§ **What to do**: Scan the data below and pick out the lines containing the word "MACE".

§ **Exercise data**:

First-principles data

According to LDA, gold on the platinum site (Au_Pt) in PtSi3Y2 (P6/mmm, no. 191) (1-in-4 replacement) has a DOS near EF (about ±0.4 eV) of 0.337 states/eV per atom.

At the r²SCAN+SOC level, the neutral titanium vacancy (V_Ti) in N4TiZr3 (Cmmm, no. 65) (32 atoms/cell) shows a DOS near EF (about ±0.4 eV) of 0.309 states/eV per atom.

At the HISS level, nickel on the platinum site (Ni_Pt) (4-fold site) in AgPt3Sn4Sr2 (P-4m2, no. 115) (1-in-12 replacement) shows a DOS near EF (about ±0.4 eV) of 0.353 states/eV per atom.

According to r²SCAN+SOC, NbSeI (F-43m) has a DOS near EF (about ±0.4 eV) of 0.663 states/eV per atom.

According to r²SCAN+rVV10, phosphorus on the sulfur site (P_S) (site 5 of 6) in NbS6SnV (P3m1, no. 156) (P doping level: 16.7%) has a DOS near EF (about ±0.4 eV) of 0.349 states/eV per atom, a spin polarization near the Fermi level of 59.95 %, a net spin magnetisation per cell of 1.045 Bohr magnetons and a maximum local spin moment of 1.299 Bohr magnetons.

At the PBEsol level, the neutral gold vacancy (V_Au) (next to 6 Au, 2 Ga and 4 Y) in Au7Ga4Y3 (P-1, no. 2) (28 atoms/cell) (remark: doubtful: a label or description may not fit the structure that was computed) shows a DOS near EF (about ±0.4 eV) of 0.461 states/eV per atom.

According to LDA, a neutral Zr vacancy in ScZr3N (Pm-3m) (35-atom cell) has a DOS near EF (about ±0.4 eV) of 0.960 states/eV per atom.

According to r2SCAN, yttrium on the zirconium site (Y_Zr) (site 1 of 2) in B2Co3Zr (R-3m, no. 166) (1-in-6 replacement) has a DOS near EF (about ±0.4 eV) of 0.537 states/eV per atom.

According to PBEsol, zinc on the gallium site (Zn_Ga) in C2GaPZr4 (P-6m2, no. 187) (1-in-4 replacement) has a DOS near EF (about ±0.4 eV) of 0.487 states/eV per atom.

According to r2SCAN, rhenium on the cobalt site (Re_Co) in L12-ordered CoPt3 (1-in-8 replacement) has a DOS near EF (about ±0.4 eV) of 0.749 states/eV per atom, a spin polarization near the Fermi level of -12.08 %, a net spin magnetisation per cell of 21.68 Bohr magnetons and a maximum local spin moment of 2.344 Bohr magnetons.

At the HSE12s level, CrPTi (P-62m, no. 189) shows a DOS near EF (about ±0.4 eV) of 0.411 states/eV per atom.

According to BLYP, a neutral tin-on-calcium antisite (Sn_Ca) in Ca2Ga4SnZn3 (P-4m2, no. 115) (30 atoms/cell) has a DOS near EF (about ±0.4 eV) of 0.270 states/eV per atom.

According to WC, La4SbTe7 (P-4m2, no. 115) (remark: doubtful) has a DOS near EF (about ±0.4 eV) of 0.213 states/eV per atom.

At the PBEsol level, a neutral Co-on-Hf antisite (next to 12 Co, 3 Hf and 1 Nb) in Hf3NbCo8 (R3m) (36-atom cell) shows a DOS near EF (about ±0.4 eV) of 1.347 states/eV per atom, a spin polarization near the Fermi level of -21.00 %, a net spin magnetisation per cell of 10.1 Bohr magnetons and a maximum local spin moment of 1.009 Bohr magnetons.

At the LDA level, AlGe5Ni4Ta2 (I4/mmm, no. 139) shows a DOS near EF (about ±0.4 eV) of 0.476 states/eV per atom.

According to AM05, In3Pt2 (P-3m1, no. 164) has a DOS near EF (about ±0.4 eV) of 0.235 states/eV per atom.

According to MS-B86bl, a neutral titanium-on-zirconium antisite (Ti_Zr) in N2TiZr (I4_1/amd, no. 141) (32 atoms/cell) has a DOS near EF (about ±0.4 eV) of 0.423 states/eV per atom.

According to PBEsol, arsenic on the germanium site (As_Ge) (site 1 of 3) in AlBa2Ge4Mg3 (P-4m2, no. 115) (As doping level: 25%) has a DOS near EF (about ±0.4 eV) of 0.235 states/eV per atom.

At the PBEsol level, a 2D sheet of C5Ge2Si3 shows a DOS near EF (about ±0.4 eV) of 0.133 states/eV per atom.

According to PBEsol, Mo2RuV3 (Cmmm, no. 65) has a DOS near EF (about ±0.4 eV) of 0.626 states/eV per atom, a shear modulus (VRH average) of 106.0 GPa, an E_Hill of 279.3 GPa, a Hill-averaged Poisson ratio of 0.318, a polycrystalline longitudinal sound velocity of 6.641 km s⁻¹ and a polycrystalline shear wave velocity of 3.429 km s⁻¹.

According to HISS, neutral carbon in an interstitial position (C_i) in BFeIr (Fdd2, no. 43) (24 atoms/cell) has a DOS near EF (about ±0.4 eV) of 0.199 states/eV per atom, a spin polarization near the Fermi level of -9.25 %, a net spin magnetisation per cell of 22.88 Bohr magnetons and a maximum local spin moment of 3.264 Bohr magnetons.

At the HISS level, bismuth on the silicon site (Bi_Si) (next to 1 Rh, 1 Si and 7 Y) in RhSi3Y3 (P-1, no. 2) (1-in-12 replacement) shows a DOS near EF (about ±0.4 eV) of 0.382 states/eV per atom.

At the r²SCAN+rVV10 level, TaMo2CrN2 (P4mm) shows a DOS near EF (about ±0.4 eV) of 0.367 states/eV per atom, a spin polarization near the Fermi level of 18.28 % and a maximum local spin moment of 2.356 Bohr magnetons.

At the r2SCAN level, Co substituting for Cu (site 3 of 6) in AgCu2 (Cm) (1 in 24) shows a DOS near EF (about ±0.4 eV) of 0.297 states/eV per atom, a spin polarization near the Fermi level of -4.05 %, a net spin magnetisation per cell of 1.978 Bohr magnetons and a maximum local spin moment of 1.959 Bohr magnetons.

At the r²SCAN+SOC level, a neutral Sr-on-La antisite (site 3 of 3) in SrLa3Au4 (P4/mmm) (32-atom cell) shows a DOS near EF (about ±0.4 eV) of 0.698 states/eV per atom.

According to vdW-DF-cx, the neutral germanium vacancy (V_Ge) (6-fold site) in Ge4HfNi6 (P-6m2, no. 187) (33 atoms/cell) has a DOS near EF (about ±0.4 eV) of 0.558 states/eV per atom.

According to PBEsol, sodium on the lithium site (Na_Li) in F6LiW (Fm-3m, no. 225) (1-in-4 replacement) (remark: doubtful: the average over energy may be far from the value at the Fermi level itself, and can even change the other way) has a DOS near EF (about ±0.4 eV) of 1.011 states/eV per atom.

At the EV93 level, phosphorus on the oxygen site (P_O) (next to 1 Nb and 2 V) in NbO4V (I-4m2, no. 119) (1-in-20 replacement) shows a DOS near EF (about ±0.4 eV) of 0.315 states/eV per atom, a spin polarization near the Fermi level of 71.76 %, a net spin magnetisation per cell of 6.498 Bohr magnetons and a maximum local spin moment of 1.794 Bohr magnetons.

According to MS-B86bl, the neutral indium vacancy (V_In) (site 3 of 3) in In8RhSc2 (P4/mmm, no. 123) (33 atoms/cell) has a DOS near EF (about ±0.4 eV) of 0.395 states/eV per atom.

According to r2SCAN, nickel on the indium site (Ni_In) in rock salt indium arsenide (Fm-3m, no. 225) (1-in-16 replacement) has a DOS near EF (about ±0.4 eV) of 0.476 states/eV per atom.

At the PBEsol level, silver on the palladium site (Ag_Pd) in GaHf4Pd (P4/mcc, no. 124) (1-in-4 replacement) shows a DOS near EF (about ±0.4 eV) of 1.050 states/eV per atom.

At the r2SCAN level, gallium on the germanium site (Ga_Ge) in Heusler Co2FeGe (1-in-8 replacement) shows a DOS near EF (about ±0.4 eV) of 0.203 states/eV per atom, a spin polarization near the Fermi level of 51.96 %, a net spin magnetisation per cell of 47 Bohr magnetons and a maximum local spin moment of 3.120 Bohr magnetons.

Simulation summary

Compound	Symmetry	System	Theory	Remark	Result	experimental value
Zr₂S	P6₃/mmc, #194	[0001] axis strained by +1.5%, remaining dimensions unchanged	OFR2	-	DOS within ~0.2 eV of EF 0.463 states/eV per atom; elastic strain energy 3.636 meV per atom; σ (uniaxial, tension positive) 3.873 GPa	-
K5AgO2Te	P4/mmm	-	AK13	doubtful	harmonic mean of the directional hole effective masses 3.372 m_e	-
CdLiRbO₂	C2/m, #12	+2% isotropic strain within the (001) plane	DFT (PBEsol)	-	static εr 10.0	-
AgScSe₂	R3m, #160	-	MACE-MPA-0 (machine-learned potential)	-	volume per atom 24.5 Å3/atom	-
ordered Cd₀.₂₅Hg₀.₇₅Se₀.₂₅Te₀.₇₅	Amm2, #38	-	DFT-LDA	-	formation energy -0.21 eV atom⁻¹	-
ordered CaOBr₀.₂₅Cl₀.₇₅	Cm, #8	-	r²SCAN+D3(BJ)	-	volume per atom 19.8 Å3/atom	-
4H-SiC	P63mc	at 2.5 GPa	DFT (r2SCAN)	-	single-crystal elastic constant C33 593.3 GPa; single-crystal elastic constant C44 174.6 GPa; Poisson's ratio from the Hill-averaged bulk and shear moduli 0.163; longitudinal wave velocity of the polycrystalline aggregate 12.53 km s⁻¹; transverse wave speed cT in a polycrystalline solid 7.950 km s⁻¹; Debye temperature from elastic wave velocities 1200 K	SiC (4H, P63mc) at ambient pressure: C33 553 GPa (300 K), C44 163 GPa (300 K), Poisson's ratio 0.14, longitudinal speed of sound 13.5 km/s, Debye temperature 1300 K (300 K); SiC (phase not stated) at ambient pressure: transverse speed of sound 7.5 km/s (ceramic, 298 K, hot-pressed)
rock-salt HfC	-	uniaxial strain ε = +1.5% along [110]	DFT (r2SCAN)	-	calculated energy band gap 0.00 eV	-
NiAgRu₂	P4mm, #99	-	DFT (r2SCAN)	-	ρ 11.13 g cm⁻³; mean NN distance 2.603 angstrom; lattice parameter along the a axis 2.701 angstrom; unit-cell parameter c 7.538 angstrom; mean Ag-site bond distance (CN = 12) 2.767 angstrom	-
ordered AlSe₀.₅S₀.₅	P2/m, #10	-	SCAN+rVV10	-	calculated energy band gap 1.48 eV	-
AlB₂P₂Sb	P3m1, #156	-	sX-LDA	-	calculated energy band gap 0.69 eV	-
Sr2LaNbO6	R-3	-	hybrid DFT (HSE06)	-	calculated energy band gap 4.82 eV	-
HOF	P2₁2₁2₁, #19	-	DD-RSH-CAM	-	calculated direct band gap 12.10 eV	-
HfZrO4	Pc	-	DFT (PBEsol)	-	static εr 19.4	Hf0.5Zr0.5O2 (alloy): static permittivity 61 (10 nm film, 1 kHz, zero bias, oxygen-deficient (0.1 s ozone dose), mixed orthorhombic/tetragonal, small-signal capacitance)
ZnZr₄C₂Sb	P-6m2, #187	-	DFT (PBEsol)	-	volume per atom 17.0 Å3/atom	-
AlMgSc	Imma, #74	-	DFT (PBEsol)	-	bulk resistivity at room temperature 25.4 μΩ-cm	-
YLu3Co4C4	I-42m	-	BEEF-vdW	-	DOS within ~0.4 eV of EF 0.644 states/eV per atom; spin polarization near the Fermi level -27.83 %; largest on-site spin moment 0.501 μ_B; enthalpy of mixing ΔH_mix from the P42/mmc end members YCoC and LuCoC 1.063 meV per atom	-
AgKTe	P6₃/mmc, #194	-	WC	-	formation energy -0.61 eV atom⁻¹	-
InK₂H₅	P4/mmm, #123	-	DFT (r2SCAN)	-	lowest Γ-point phonon frequency excluding acoustic modes (imaginary reported as negative) 71.45 cm⁻¹; mean clamped-ion dielectric constant 3.159; mean long-wavelength refractive index 1.777	-
Zn5SSe2Te2	R3m	-	DFT (r2SCAN)	doubtful	c-axis component of the lattice thermal conductivity tensor at 300 K 6.651 W m-1 K-1	-
VLiN₂	I-42d, #122	-	DFT-LDA	-	mean clamped-ion dielectric constant 9.667; mean long-wavelength refractive index 3.109; ne − no 0.484	-
C40 VSi₂	P6₄22, #181	-	DFT-LDA	-	volume per atom 12.3 Å3/atom	volume 12.82 Å³/atom (diffraction)
HfSSe	P3m1, #156	-2% isotropic strain within the (0001) plane	r²SCAN+D3(BJ)	-	εzz (z normal to the (0001) plane) 0.829 %	-
VNb₂HfC₄	P4/mmm, #123	-	DFT (PBEsol)	-	volume per atom 10.8 Å3/atom	-
Zn₂AuCaGe	I4mm, #107	-	PET-OMat-S (machine-learned potential)	-	Hill shear modulus 22.38 GPa; E_Hill 60.39 GPa; single-crystal elastic constant C11 88.65 GPa; single-crystal elastic constant C12 42.60 GPa; single-crystal elastic constant C13 60.79 GPa; single-crystal elastic constant C33 107.3 GPa	-
AgCu2AsSe4	I-42m	-	DFT (r2SCAN)	-	ρ 5.707 g cm⁻³; mean NN distance 2.430 angstrom; lattice parameter along the a axis 5.804 angstrom; unit-cell parameter c 10.81 angstrom; mean As-site bond distance (CN = 4) 2.413 angstrom	-
Cd₃Nb	Pm-3m, #221	-	MACE-MPA-0 (machine-learned potential)	-	formation energy 0.15 eV atom⁻¹	-
Ga₄InCuS₈	P-42m, #111	-	DFT (PBEsol)	-	formation energy -0.65 eV atom⁻¹	-
AlGa₂In₃P₆	C222, #21	-	GW (G0W0 from r²SCAN)	-	calculated direct band gap 2.065 eV	-
In5AsSb4	R3m	-	DFT (PBEsol)	-	volume per atom 33.3 Å3/atom	-
CaAgRbH₄	I4mm, #107	-	BLYP	-	electron band mass 1.19 m_e	-
Fe₂BaPAs	I4mm, #107	uniaxial strain ε = -1.5% along [100]	r²SCAN+rVV10	-	volume per atom 18.2 Å3/atom	-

Computed values

We ran r²SCAN on the O2 interstitial in amorphous InGaZnO4 with a low mass density of 5.53 g cm⁻³ (site bordering a void, geometry at charge 0: spin-triplet O2, both O atoms without metal bonds) (remark: a learned potential made the glass; not checked against measurements, and a related check on crystals missed; one site in one model; includes a lasting rearrangement of the glass) and found that its E_CBM - E(0/2-) is 0.33 eV and its E_CBM - E(-/2-) is 0.38 eV. When tris(acetylacetonato)ruthenium adsorbed on a full inhibitor layer of acetic acid (bound by AcOH + OH* → C2H3O2* + H2O; 0.7 per nm²) on SiOCH, modeled as methylated amorphous SiO2 with 2.8 Si-CH3 and 1.4 OH per nm² (supercell area of 1.45 nm²) is calculated with r2SCAN+rVV10 (remark: not checked against measurements; crowded by its periodic images; one patch of a glass that a learned potential made; the slab may have a lower form), the molecular adsorption energy (negative if bound) is -1.03 eV. We ran GGA-PBEsol on B4 GaN with 4.17% cation deficiency and 4.17% nitrogen deficiency in the form of charge-compensating vacancies (Ga46N46 supercell, cell shape and volume relaxed to zero stress) (remark: the same calculation in HSE06 missed its lab check) and found that its computed E_gap (counting any defect levels) is 0.64 eV. We ran r2SCAN+rVV10//rev-vdW-DF2 on the elementary step CH3C(CH2)CH3* + * → CH3C(CH2)CH2* + H* on Mo3Si(110) with Si termination (remark: the same calculation in rev-vdW-DF2 missed its lab check) and found that its activation energy from the adsorbed reactant is 0.62 eV and its E_TS − E(gas-phase reactant) is -0.03 eV. We ran scalar-relativistic r2SCAN on the isolated neutral Ar–Zr diatomic system (different orbitals for different spins, lowest state found) and found that its net number of unpaired electrons at 2.4 Å is 4, its net number of unpaired electrons at 2.6 Å is 4, its net number of unpaired electrons at 2.8 Å is 4 and its net number of unpaired electrons at 3 Å is 4. We ran transition-state theory on optB88-vdW//r2SCAN+rVV10 (no better than guessing on published processes) on the initial uptake of MoCl5 after the inhibitor 1-hexyne (100 Pa; a layer with a one-molecule gap in each cell wherever it stays) on bare TiN(100) versus amorphous SiO2 with 4.1 OH per nm² (precursor at 10 Pa) (remark: r2SCAN+rVV10 missed its lab check on sticking probabilities; first steps on ideal surfaces, not a film's selectivity; one patch of a glass that a learned potential made; the slab has a lower form; this approach missed its lab check on selectivity; uptake on SiO2 may be too low; uptake on TiN(100) is rough) and found that its log₁₀(r(TiN(100))/r(SiO2)), T = 250 °C is 0.0, its log₁₀(r(TiN(100))/r(SiO2)), T = 400 °C is 0.4 and its log₁₀(r(TiN(100))/r(SiO2)), T = 550 °C is 1.0. We ran DD-PBE0 on Cl occupying the oxygen site in amorphous 5:1:3 In-Ga-Zn oxide (original O-site coordination: Ga, Zn and In at 1.79, 1.88 and 2.10 Å, respectively) (remark: a learned potential made the glass; not checked against measurements; one site in one model) and found that its energy of reaction of ½Cl2 with the oxygen vacancy of charge 0 to give a filled site of charge +1 (Fermi level at the bottom of the conduction band, negative if energetically favourable) is -0.99 eV and its energy of reaction of ½Cl2 with the oxygen vacancy of charge +2 to give a filled site of charge +1 (Fermi level at the bottom of the conduction band, negative if energetically favourable) is -0.94 eV. When the elementary step Al(CH3)* + * → Al* + CH3* on IrAl(110) (Al/Ir termination) is calculated with optB88-vdW//rev-vdW-DF2 (remark: this method puts whole depositions too far uphill), the ΔE_rxn (species adsorbed separately) is 0.87 eV. When Ge on Al's site next to interstitial O in alpha-Al2O3 (R-3c) (charge -1, atom: Al with 7 O at 1.85 to 2.20 Å, 2.1 Å from the defect) is calculated with HSE06 ΔSCF on r2SCAN geometries (remark: such values missed their lab check, which had only other elements), the Al 2p XPS chemical shift relative to the defect-free host is -0.05 eV. We ran HSE06//r2SCAN+rVV10 on an H-decorated MoS2 single layer, 5.7 H adatoms per nm² (cell area 1.40 nm²) (remark: this coverage is unstable against its neighbours, or a lower structure was missed) and found that its highest occupied state of the slab relative to the vacuum level is -4.47 eV and its conduction band minimum of the slab relative to vacuum is -3.81 eV. When the gas-phase dissociation SnCl4(OH2) → SnCl4 + H2O is calculated with PBE0-D3(BJ)//ωB97X-D3(BJ) (remark: not checked against measurements), the bond dissociation energy at 0 K is 0.25 eV. When the gas-phase reaction GaH2(OMe) → GaH + MeOH is calculated with CCSD(T)//PBE0-D3(BJ) (remark: not checked against measurements), the single-step enthalpy barrier at 298 K is 233.5 kJ mol⁻¹.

§ **Exercise output**:
AgScSe₂	R3m, #160	-	MACE-MPA-0 (machine-learned potential)	-	volume per atom 24.5 Å3/atom	-
Cd₃Nb	Pm-3m, #221	-	MACE-MPA-0 (machine-learned potential)	-	formation energy 0.15 eV atom⁻¹	-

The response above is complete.